Giter Club home page Giter Club logo

catboostlss's Introduction

CatBoostLSS - An extension of CatBoost to probabilistic forecasting

We propose a new framework of CatBoost that predicts the entire conditional distribution of a univariate response variable. In particular, CatBoostLSS models all moments of a parametric distribution, i.e., mean, location, scale and shape (LSS), instead of the conditional mean only. Choosing from a wide range of continuous, discrete and mixed discrete-continuous distributions, modelling and predicting the entire conditional distribution greatly enhances the flexibility of CatBoost, as it allows to gain additional insight into the data generating process, as well as to create probabilistic forecasts from which prediction intervals and quantiles of interest can be derived. In the following, we provide a short walk-through of the functionality of CatBoostLSS.

Examples

Simulation

We start with a simulated a data set that exhibits heteroscedasticity where the interest lies in predicting the 5% and 95% quantiles. Details on the data generating process can be found here. The dots in red show points that lie outside the 5% and 95% quantiles, which are indicated by the black dashed lines.

Optional Text

Let's fit a CatBoostLSS to the data. In general, the syntax is similar to the original CatBoost implementation. However, the user has to make a distributional assumption by specifying a family in the function call. As the data has been generated by a Normal distribution, we use the Normal as a function input.

# Import library
from catboostlss import *
import shap

# Data for CatBoostLSS
train_cblss = Pool(data = train_data,
                   label = train_labels,
                   has_header = True)

test_cblss = Pool(data = test_data,
                  label = test_labels,
                  has_header = True)

# Fit model
cblss = CatBoostLSSRegressor(family = "NO",
                             leaf_estimation_method = "Newton",
                             logging_level = "Silent",
                             random_seed = 123,
                             thread_count = -1)

cblss.fit(train_cblss)

As CatBoost yields state-of-the-art prediction results without extensive data training typically required by other machine learning methods, we estimate the model with its default parameter settings. Once the model is trained, we can predict all parameters of the distribution.

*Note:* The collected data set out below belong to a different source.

DFT results

adsorbed HfCl₄ on rutile TiO₂(110) after chlorination to 2.6 terminal plus 2.6 bridging Cl per nm², intact molecule, surface coverage 0.87 nm^-2
functional: ωB97M-V//r2SCAN+rVV10
remark: not checked against measurements; depends on the slab's thickness
adsorption energy, defined as E(adsorbate/surface) − E(surface) − E(free adsorbate): -1.13 eV

freestanding (110)-oriented tetragonal Hf₀.₅Zr₀.₅O₂ (P42/nmc) thin film with a thickness of 6 cation layers, orientation given for a 3.6 Å × 3.6 Å × 5.2 Å cell, alternating hafnium and zirconium planes, biaxial strain ε = -3%, bare surfaces
functional: r2SCAN+rVV10
remark: not checked against measurements; it may have no barrier to the lower form; only metastable
ECN of cation layer 1 from each surface, averaged over the two sides: 4.9
ECN of cation layer 2 from each surface, averaged over the two sides: 6.65
ECN of cation layer 3 from each surface, averaged over the two sides: 7.1

gaseous (2,4-dimethylpentadienyl)(ethylcyclopentadienyl)ruthenium (Ru(EtCp)(dmpd)), C atom (bonded to 3 H and C; C-C 1.52 Å), free molecule
functional: RPBE ΔSCF on r2SCAN+rVV10 geometries
remark: its lab check passed, but lacked some of these elements
C 1s binding energy (referenced to the vacuum level, calibrated to one measured line): 290.18 eV
C 1s binding energy shift relative to C bonded to 4 H in gas-phase CH₄: -0.66 eV

amorphous phase of InGaZnO₄ (270 K/ps quench), Zn atom (bonded to 5 O; 3.54 Å from the defect) at an O vacancy (charge 0; the missing O was bonded to 2 In, 1 Ga and 1 Zn; nearest metals Ga at 1.5 Å, Zn at 2.2 Å, In at 2.3 Å, In at 2.8 Å and Ga at 3.3 Å)
functional: LAK on r2SCAN geometries
remark: such values missed their lab check; a learned potential made the glass; the sign means little, as η is near 1
electric quadrupole interaction constant C_Q(⁶⁷Zn): 14.7 MHz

Calculated properties

Task: estimate the r2SCAN meta-GGA result for La2NiGe2 in #12.
Answer: single-crystal elastic constant C11 94.4 GPa, single-crystal elastic constant C12 46.0 GPa, single-crystal elastic constant C13 40.6 GPa, single-crystal elastic constant C22 127 GPa, single-crystal elastic constant C23 48.2 GPa and single-crystal elastic constant C33 127 GPa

Simulation summary

1. MgFeNi6H2 (Fm-3m): r²SCAN atomic volume 9.4 Å³/atom
2. Ba2CrMoO6 (P63mc): r²SCAN atomic volume 13.4 Å³/atom
3. Cr5F13 (P-1): r2SCAN+U atomic volume 12.7 Å³/atom
4. TlMnCl3 (Pnma): r2SCAN+U+rVV10 atomic volume 24.7 Å³/atom
5. Ag2 S4 Sc1 V1 (C2/m): r²SCAN atomic volume 21.2 Å³/atom
6. Gd2CuAuGe2 (Cm): r²SCAN atomic volume 20.5 Å³/atom
7. yttrium fluoride (Cmcm): HSE06 atomic volume 12.1 Å³/atom; vs measured: YF3 (Pnma): volume 11.95 Å³/atom (diffraction)
8. Cu1 Ni1 Sc3 Si1 (Cmcm): r²SCAN atomic volume 17.4 Å³/atom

Simulation summary

white tin (Sn) (P = 4.5 GPa) was studied in PBE+D3(BJ), where its theoretical energy band gap equals 0.0 eV. In the lab, Sn (I41/amd) at ambient pressure shows a band gap of 0 eV (a metal, no gap). NbC [#194] (in the NbN lattice) was studied in DFT (r2SCAN), where its theoretical energy band gap equals 0.0 eV. As measured, unstrained NbC (phase not stated) has a band gap of 0 eV (a metal, no gap). Within GW (G0W0 from PBE), KO₃Br [#160] is found to have a theoretical energy band gap of 6.1 eV. Within DFT (PBEsol), VN [#189] is found to have a theoretical energy band gap of 0.0 eV. Measurements on VN (NaCl type, Fm-3m) find a band gap of 0 eV (a metal, no gap).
Computed values

| formula | space group | case | method | 1D u_rms(Sr) at 298 K (r2SCAN) [Å] |
|---|---|---|---|---|
| SrY2Zr6N9 | C2/m | element: Sr | r2SCAN, harmonic | 0.056 |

Calculated properties

## orthorhombic ordered Cs0.5Rb1.5CuO2 (Amm2)
r²SCAN results
magnetic moment per atom: 0.2 μB/atom

## trigonal Au2CrO2 (P-3m1)
r²SCAN results
magnetic moment per atom: 0.5 μB/atom

## monoclinic Ti2Ag3 (C2/m)
r²SCAN results
magnetic moment per atom: 0.7 μB/atom

## tetragonal Ca4Pt2FeNiN2 (I4/mmm), under biaxial strain of +1.6% in the (001) plane
LDA results
magnetic moment per atom: 0.1 μB/atom

## cubic CoMg (Pm-3m)
LAK results
magnetic moment per atom: 0.9 μB/atom

## hexagonal VC2 (P6/mmm), cell parameters taken from VB2
HSE12s results
magnetic moment per atom: 0.5 μB/atom

## hexagonal VSe2 (P63/mmc), cell parameters taken from VS2
HSE06+D3(BJ) results
magnetic moment per atom: 0.3 μB/atom

## Mn2Ge (I4/mmm)
LDA results
magnetic moment per atom: 1.0 μB/atom

## tetragonal Mn2FeGe (P4/mmm)
PBEsol results
magnetic moment per atom: 1.4 μB/atom

## monoclinic Gd3KNa2S6 (C2/m)
PBEsol results
magnetic moment per atom: 1.8 μB/atom

## cubic Ni3In (Pm-3m), +2% uniaxial strain parallel to [110]
PBEsol results
magnetic moment per atom: 0.2 μB/atom

## tetragonal La2FeAlO6 (I4/m), under biaxial strain of +3% in the (001) plane
HSE06 results
remark: not the ground state; doubtful: two programs disagree under PBEsol
magnetic moment per atom: 0.5 μB/atom

## orthorhombic BaMo2O4 (Imma)
WC results
magnetic moment per atom: 0.0 μB/atom

## tetragonal MgSm2Y (P4mm)
HSE06 results
magnetic moment per atom: 3.7 μB/atom

## tetragonal Co2Ni3Ag (P4/mmm)
r²SCAN results
magnetic moment per atom: 1.0 μB/atom

## cubic K2VMnF6 (Fm-3m)
HSE06 results
magnetic moment per atom: 0.2 μB/atom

formula	space group	system	functional	result
Li2ZnSnS4	Pc	Pb substituting for Li (site 1 of 2), 1 in 8	EV93	net spin magnetic moment per cell 0.993 μ_B; max. atomic spin moment m_s 0.246 μ_B
rhombohedral ordered In0.75Ga0.25Se0.75S0.25	R3m, rhombohedral	neutral S on the Se site (site 3 of 3), 32 atoms per supercell	r2SCANh	calculated widest DOS gap near the Fermi level E_F 1.383 eV; calculated E_LUMO − E_HOMO 1.383 eV
tetragonal Pt4Ag5 intermetallic	I4/mmm, tetragonal	(100) surface, 8.5 Å thick film	r2SCAN+SOC	work function Φ 4.54 eV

preds_cblss = cblss.predict(test_cblss, param = "all")  

As CatBoostLSS allows to model the entire conditional distribution, we can draw random samples from the predicted distribution, which allows us to create prediction intervals and quantiles of interest. The below image shows the predictions of CatBoostLSS for the 5% and 95% quantile in blue.

Optional Text

The great flexibility of CatBoostLSS also comes from its ability to provide attribute importance, as well as partial dependence plots for all of the distributional parameters. In the following we only investigate the effect on the conditional variance. The following plots are generated using wrappers around the SHAP (SHapley Additive exPlanations) package.

Optional Text

The plot of the Shapley value shows that CatBoostLSS has identified the only informative predictor x and does not consider any of the noise variables X1, ..., X10 as an important feature. Looking at partial dependence plots of the effect of x on Var(y|x) shows that it also correctly identifies the amount of heteroscedasticity in the data.

Optional Text

Data from the Rent Index 2003 in Munich, Germany

In this example we show the usage of CatBoostLSS using a sample of 2,053 apartments from the data collected for the preparation of the Munich rent index 2003.

Optional Text

The first decision one has to make is about choosing an appropriate distribution for the response. As there are many potential candidates, we use an automated approach based on the generalised Akaike information criterion.

      dist    GAIC
1      GB2 6588.29
2       NO 6601.17
3       GG 6602.02
4     BCCG 6602.26
5      WEI 6602.37
6   exGAUS 6603.17
7      BCT 6603.35
8    BCPEo 6604.26
9       GA 6707.85
10     GIG 6709.85
11   LOGNO 6839.56
12      IG 6871.12
13  IGAMMA 7046.50
14     EXP 9018.04
15 PARETO2 9020.04
16      GP 9020.05

Even though the generalized Beta type 2 provides the best approximation to the data, we use the more parsimonious Normal distribution, as it has only two distributional parameter, compared to 4 of the generalized Beta type 2. In general, though, CatBoostLSS is flexible to allow the user to choose from a wide range of continuous, discrete and mixed discrete-continuous distributions. Now that we have specified the distribution, let's fit our CatBoostLSS to the data. Again, we use the default parameter settings without tuning the parameters.

# Data for CatBoostLSS
train_cblss = Pool(data = train_data,
                   label = train_labels,
                   has_header = True)

test_cblss = Pool(data = test_data,
                  label = test_labels,
                  has_header = True)

# Fit model
cblss_rent = CatBoostLSSRegressor(family = "NO",
                                  leaf_estimation_method = "Newton",
                                  logging_level = "Silent",
                                  random_seed = 123,
                                  thread_count = -1)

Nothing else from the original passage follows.